Liberation and Truth — Chanakya Niti
पत्युराज्ञां विना नारी ह्युपोष्य व्रतचारिणी ।
आयुष्यं हरते भर्तुः सा नारी नरकं व्रजेत् ॥
patyur ājñāṃ vinā nārī hy upoṣya vratacāriṇī |
āyuṣyaṃ harate bhartuḥ sā nārī narakaṃ vrajet ||
If a woman fasts and keeps vows without her husband’s consent, it is said she diminishes his lifespan; such a woman is destined for hell.
This verse reflects a premodern Sanskrit didactic milieu in which household hierarchy and the regulation of religious practice were frequently framed through the authority of the husband within the domestic sphere. Such statements are characteristic of nīti-style compilations that encode social order, merit/demerit (puṇya/pāpa), and karmic consequence as instruments of moral instruction.
The verse frames fasting and vow-practice (upoṣa, vrata) as actions requiring the husband’s assent, presenting the wife’s independent observance as a transgression against household authority. The consequence is expressed through two linked claims: harm to the husband’s longevity and an otherworldly punishment (naraka), indicating a moralized, sanction-based model of domestic discipline.

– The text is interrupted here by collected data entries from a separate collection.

DFT results

| Crystal | Symmetry | Case | Theory | Remark | Result |
|---|---|---|---|---|---|
| Co3Fe2Ge | P-3m1 | - | SevenNet-l3i5 (machine-learned potential) | - | volume per atom 11.6 Å³/atom |
| Ag3Al5 | P-6m2 | - | HSE06 hybrid DFT | - | volume per atom 16.7 Å³/atom |
| SnNi2Zr | P63/mmc | - | r2SCAN meta-GGA | - | ΔEf -0.53 eV/atom |
| LuGaB2O6 | R-3 | - | r2SCAN meta-GGA | - | lattice parameter a 4.739 Å; c-axis length 15.29 Å; calculated density 6.069 g cm⁻³; average distance from each atom to its closest neighbor 1.527 Å |
| NbAlPb2O6 | P4/mmm | - | HSE06 hybrid DFT | - | computed direct gap Eg,dir 1.818 eV; mh* (harmonic average over directions) 0.460 m_0 |
| HgSnBiAs | I212121 | - | OFR2 | - | ΔEf 0.08 eV/atom |
| Si4C3Ge | P-43m | +1.5% biaxial strain parallel to (001) | MS-PBEl | doubtful: the k-mesh, or the interpolation on it, may be too coarse | mean density of states in a window of roughly ±0.2 eV centred on EF 0.129 states/eV per atom |
| CuCa | Cmcm | - | r2SCAN meta-GGA | - | volume per atom 23.6 Å³/atom |
| VTaCO | P-6m2 | - | DFT (PBEsol) | - | ΔEf -0.87 eV/atom |
| SnCaTe2 | P4/mmm | - | SOGGA11 | without LO-TO splitting | ω_max(Γ) 195 cm-1 |
| GaZr3 | Pmmn | - | DFT (PBEsol) | - | ρ(300 K) 116.4 μΩ·cm |
| HfCrAs2 | P-3m1 | +2% biaxial strain parallel to (0001) | WC | - | computed Eg 0.00 eV |
| TlYSSe | P-6m2 | - | DFT-LDA | without LO-TO splitting | ω_max(Γ) 288 cm-1 |
| MoTa2Si2 | P4/mbm | - | PET-OMAD-S (machine-learned potential) | - | volume per atom 15.0 Å³/atom |
| GaNi2La2As | P-6m2 | - | HSEsol | - | mean density of states in a window of roughly ±0.2 eV centred on EF 0.525 states/eV per atom |
| PtWHfS6 | P3m1 | - | DFT-LDA | doubtful: it includes the strain energy of another functional's geometry | ΔEf -0.92 eV/atom |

Key terms encode a juridical-ethical register: ājñā (“permission/command”) implies hierarchical authorization; vratacāriṇī characterizes ritual discipline; harate (“takes away”) casts the act as a direct depletion of āyuṣya (“lifespan”), a common idiom in Sanskrit moral discourse connecting conduct with vitality and fate. The concluding naraka motif functions as a conventional punitive horizon in dharma-inflected literature rather than a descriptive historical report of practice.